## Problem statement
Take the data from its first line. Print each line exactly until the line containing "0) slab, 7.0" has been printed too.

## Data shown
{"compound": "Pb2RuBiO6", "system": "(001) film, about 8 Å thick (on the ordered crystal's own axes), with Ba for the outermost Pb", "method": "DFT (PBEsol)", "average nearest-neighbor distance ⟨dNN⟩ [Å]": 2.064, "vertical height h between the lowest and highest atoms [Å]": 7.757, "distance from a substituent to the closest unsubstituted atom of the slab [Å]": 2.455}
{"compound": "Ni2SnSb", "system": "(010) film, approximately 10 Å thick, indexed in the ordered unit cell, with Ge on the outermost Sn sites", "method": "DFT (PBEsol)", "average nearest-neighbor distance ⟨dNN⟩ [Å]": 2.475, "vertical height h between the lowest and highest atoms [Å]": 8.798, "distance from a substituent to the closest unsubstituted atom of the slab [Å]": 2.378}
{"compound": "HfPdSi", "space_group": "P-62m", "system": "(10-10) slab, 18.9 Å slab", "method": "r2SCAN meta-GGA", "average nearest-neighbor distance ⟨dNN⟩ [Å]": 2.567, "slab thickness between the outermost nuclei [Å]": 17.30, "smallest interatomic separation [Å]": 2.453}
{"compound": "SrCuZnGe2", "space_group": "P4/nmm", "system": "(1 0 0) slab, 6.4 Å slab", "method": "r2SCAN meta-GGA", "average nearest-neighbor distance ⟨dNN⟩ [Å]": 2.644, "slab thickness between the outermost nuclei [Å]": 4.682, "smallest interatomic separation [Å]": 2.391}
{"compound": "Mg2Rh2Zn", "space_group": "P4/mbm", "system": "(1 0 0) slab, 12.9 Å slab", "method": "r2SCAN meta-GGA", "average nearest-neighbor distance ⟨dNN⟩ [Å]": 2.540, "slab thickness between the outermost nuclei [Å]": 11.73, "smallest interatomic separation [Å]": 2.461}
{"compound": "Sc2PdAg", "space_group": "P4/mmm", "system": "(1 1 0) slab, 7.0 Å slab", "method": "r2SCAN meta-GGA", "average nearest-neighbor distance ⟨dNN⟩ [Å]": 2.785, "slab thickness between the outermost nuclei [Å]": 4.715, "smallest interatomic separation [Å]": 2.653}
{"compound": "HgGa4P4Se", "space_group": "R3m", "system": "(11-20) slab, 3.9 Å slab", "method": "HSE06 hybrid DFT", "average nearest-neighbor distance ⟨dNN⟩ [Å]": 2.330, "slab thickness between the outermost nuclei [Å]": 2.643, "smallest interatomic separation [Å]": 2.292}
{"compound": "Au2Sb", "space_group": "P63/mmc", "system": "(0001) surface, 4.3 Å film", "method": "r2SCAN meta-GGA", "average nearest-neighbor distance ⟨dNN⟩ [Å]": 2.804, "slab thickness between the outermost nuclei [Å]": 2.958, "smallest interatomic separation [Å]": 2.804}
{"compound": "RuRh2Pt", "space_group": "P4mm", "system": "(1 1 0) slab, 5.7 Å slab", "method": "r2SCAN meta-GGA", "average nearest-neighbor distance ⟨dNN⟩ [Å]": 2.627, "slab thickness between the outermost nuclei [Å]": 3.773, "smallest interatomic separation [Å]": 2.590}
{"compound": "MgHfBi", "system": "(100) film, ~11 Å thick ({110} of the parent tetragonal lattice), outermost Mg replaced by Hg", "method": "DFT (PBEsol)", "average nearest-neighbor distance ⟨dNN⟩ [Å]": 2.973, "vertical height h between the lowest and highest atoms [Å]": 9.176, "distance from a substituent to the closest unsubstituted atom of the slab [Å]": 3.018}
{"compound": "NiCu2Al2", "system": "(010) film, about 7 Å thick ({001} on the underlying tetragonal axes), with Ga for the outermost Al", "method": "DFT (PBEsol)", "average nearest-neighbor distance ⟨dNN⟩ [Å]": 2.470, "vertical height h between the lowest and highest atoms [Å]": 5.425, "distance from a substituent to the closest unsubstituted atom of the slab [Å]": 2.522}
{"compound": "CsSrBi", "space_group": "P4/nmm", "system": "(1 0 1) slab, 9.6 Å slab", "method": "HSE06 hybrid DFT", "average nearest-neighbor distance ⟨dNN⟩ [Å]": 3.578, "slab thickness between the outermost nuclei [Å]": 7.953, "smallest interatomic separation [Å]": 3.349}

DFT results

Hg2Cd2ZnSe2Te3 (Cm) | DFT (PBEsol) | ΔE_mix vs. Cm Cd3Hg2Se2Te3 and Cm Zn3Hg2Se2Te3 2.385 meV per atom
compound & symmetry & case & method & remark & result \\
\hline
Al₃N₂As & - & (100) surface slab, about 10 Å thick (on the ordered crystal's own axes), with Sb for the outermost As & PBE+D4 & - & electron affinity 3.86 eV \\
NaSrAs(101̄0) surface & P6̄2m & 13.5 Å film & PBE0@PBE & - & calculated band gap 1.69 eV \\
K₂PdCl₄ & P4/mmm & - & GGA-PBEsol & doubtful & hole conductivity effective mass (directional harmonic mean) 2.651 mₑ \\
dhcp Co(101̄0) surface & - & 8.6 Å film & GGA-PBE & - & electronic DOS in a window of about ±0.2 eV centered on the Fermi energy 1.024 states/eV per atom; spin polarization P close to the Fermi level -71.57 %; maximum local spin moment 1.807 μ_B \\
Within r2SCAN+U, Br1 Cu1 La1 Nb2 O7 in P4/mmm is found to have an abs(C$_{Q}$) for Cu of 61.4 MHz, a highest Cu NQR frequency of 30.7 MHz, a principal EFG component V$_{zz}$ at the Nb site of -4.39 ×10²¹ V/m², an EFG asymmetry parameter η at the Nb site of 0.01, an abs(C$_{Q}$) for Nb of 33.9 MHz and a highest Nb NQR frequency of 5.66 MHz.
Within r²SCAN, CaMg3Pd in Pnma is found to have a principal EFG component V$_{zz}$ at the Ca site of 1.96 ×10²¹ V/m², an EFG asymmetry parameter η at the Ca site of 0.59, an abs(C$_{Q}$) for Ca of 1.93 MHz, a highest Ca NQR frequency of 0.399 MHz, a principal EFG component V$_{zz}$ at the Pd site of -2.86 ×10²¹ V/m² and an EFG asymmetry parameter η at the Pd site of 0.14.
Al3 Au3 Y1 in P2$_{1}$/m was studied in r²SCAN, where its interband contribution to ε$_{2}$ at 0.5 eV equals 71, its interband contribution to ε$_{2}$ at 0.75 eV equals 49, its interband contribution to ε$_{2}$ at 1 eV equals 44, its interband contribution to ε$_{2}$ at 1.25 eV equals 28, its interband contribution to ε$_{2}$ at 1.5 eV equals 20 and its interband contribution to ε$_{2}$ at 2 eV equals 16.
Au3 Te4 Zr1 in P$\bar{4}$3m was studied in r2SCAN+rVV10, where its volume-normalized absorption cross section of a small nanosphere in water (400–700 nm) equals 9.7 μm²/μm³ and its volume-normalized absorption cross section of a small nanosphere in water (700–1350 nm) equals 5.9 μm²/μm³.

r2SCAN gives AlZn5Y2 in Cmcm, orthorhombic a volume of 18.8 Å^3/atom.
r2SCAN predicts that Ag3Pd2 in P4/mmm, tetragonal has a volume of 16.4 Å^3/atom.
r2SCAN+U predicts that VCr2MnO8 in Cmmm, orthorhombic has a volume of 9.5 Å^3/atom.
r2SCAN predicts that Ba3In2Ga2 in Immm has a volume of 36.3 Å^3/atom.
r2SCAN gives TiHfAs in P4/nmm, tetragonal a volume of 17.2 Å^3/atom.
r2SCAN gives MgFeB4 in Pbam a volume of 8.5 Å^3/atom.
r2SCAN gives Zn2RhZr in Pmmn, orthorhombic a volume of 15.6 Å^3/atom.
r2SCAN+U predicts that NaCrO5P in C2/c, monoclinic has a volume of 10.6 Å^3/atom.
r2SCAN predicts that Y2TaRuSi2 in P-4m2 has a volume of 19.6 Å^3/atom.
r2SCAN gives IrNi3Hf4 in Pm, monoclinic a volume of 16.6 Å^3/atom.
r2SCAN gives Sn3Pt12Sc in P4/mmm, tetragonal a volume of 16.2 Å^3/atom.
r2SCAN+rVV10 predicts that Cs3LaSb2Te6 in C2/m has a volume of 40.3 Å^3/atom.
r2SCAN gives AuBiO2 in C2/m, monoclinic a volume of 18.1 Å^3/atom.
r2SCAN+U predicts that ZnNiF5 in C2/c has a volume of 11.6 Å^3/atom.
r2SCAN+U gives SnPuRbBr6 in P312, trigonal a volume of 41.1 Å^3/atom.
r2SCAN gives Pt4Ir in R-3m, rhombohedral a volume of 15.1 Å^3/atom.
r2SCAN+rVV10 predicts that CsMgCd3As3 in Pmm2 has a volume of 27.1 Å^3/atom.
r2SCAN predicts that Ni12GeSb3 in P4/mmm has a volume of 12.2 Å^3/atom.
r2SCAN predicts that WVSi4 in C2/m, monoclinic has a volume of 13.0 Å^3/atom.
r2SCAN+U predicts that LiCeTiO4 in P4/nmm has a volume of 12.2 Å^3/atom.
r2SCAN predicts that zirconia in Pbca, orthorhombic has a volume of 13.3 Å^3/atom. When ZrO2 (P21/c) is measured, the volume is 11.73 Å³/atom (298 K, diffraction).
r2SCAN predicts that Mn12Sc2P7 in P-6, hexagonal has a volume of 13.1 Å^3/atom.
r2SCAN gives Nb3WB4 in Pm a volume of 11.1 Å^3/atom.
r2SCAN predicts that Pt12MnY3 in P4/mmm, tetragonal has a volume of 16.6 Å^3/atom.
r2SCAN predicts that ZrFeRbS3 in Cmcm, orthorhombic has a volume of 23.0 Å^3/atom.
r2SCAN+rVV10 predicts that C13H15NOS2 in P2_1, monoclinic has a volume of 9.6 Å^3/atom.
r2SCAN predicts that NiCaAs2 in P4/nmm, tetragonal has a volume of 19.1 Å^3/atom.
r2SCAN gives SnIrAs in P2_1/c, monoclinic a volume of 20.3 Å^3/atom.
r2SCAN gives Ir2W3N in P4_132, cubic a volume of 13.3 Å^3/atom.
r2SCAN+U gives NpNiAg2O6 in R-3, rhombohedral a volume of 12.1 Å^3/atom.
r2SCAN gives dysprosium hexacyanocobaltate in P6_3/mmc, hexagonal a volume of 22.1 Å^3/atom.
r2SCAN gives Ba3Pd4In7 in C2/m a volume of 25.3 Å^3/atom.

## Solution for this exercise
{"compound": "Pb2RuBiO6", "system": "(001) film, about 8 Å thick (on the ordered crystal's own axes), with Ba for the outermost Pb", "method": "DFT (PBEsol)", "average nearest-neighbor distance ⟨dNN⟩ [Å]": 2.064, "vertical height h between the lowest and highest atoms [Å]": 7.757, "distance from a substituent to the closest unsubstituted atom of the slab [Å]": 2.455}
{"compound": "Ni2SnSb", "system": "(010) film, approximately 10 Å thick, indexed in the ordered unit cell, with Ge on the outermost Sn sites", "method": "DFT (PBEsol)", "average nearest-neighbor distance ⟨dNN⟩ [Å]": 2.475, "vertical height h between the lowest and highest atoms [Å]": 8.798, "distance from a substituent to the closest unsubstituted atom of the slab [Å]": 2.378}
{"compound": "HfPdSi", "space_group": "P-62m", "system": "(10-10) slab, 18.9 Å slab", "method": "r2SCAN meta-GGA", "average nearest-neighbor distance ⟨dNN⟩ [Å]": 2.567, "slab thickness between the outermost nuclei [Å]": 17.30, "smallest interatomic separation [Å]": 2.453}
{"compound": "SrCuZnGe2", "space_group": "P4/nmm", "system": "(1 0 0) slab, 6.4 Å slab", "method": "r2SCAN meta-GGA", "average nearest-neighbor distance ⟨dNN⟩ [Å]": 2.644, "slab thickness between the outermost nuclei [Å]": 4.682, "smallest interatomic separation [Å]": 2.391}
{"compound": "Mg2Rh2Zn", "space_group": "P4/mbm", "system": "(1 0 0) slab, 12.9 Å slab", "method": "r2SCAN meta-GGA", "average nearest-neighbor distance ⟨dNN⟩ [Å]": 2.540, "slab thickness between the outermost nuclei [Å]": 11.73, "smallest interatomic separation [Å]": 2.461}
{"compound": "Sc2PdAg", "space_group": "P4/mmm", "system": "(1 1 0) slab, 7.0 Å slab", "method": "r2SCAN meta-GGA", "average nearest-neighbor distance ⟨dNN⟩ [Å]": 2.785, "slab thickness between the outermost nuclei [Å]": 4.715, "smallest interatomic separation [Å]": 2.653}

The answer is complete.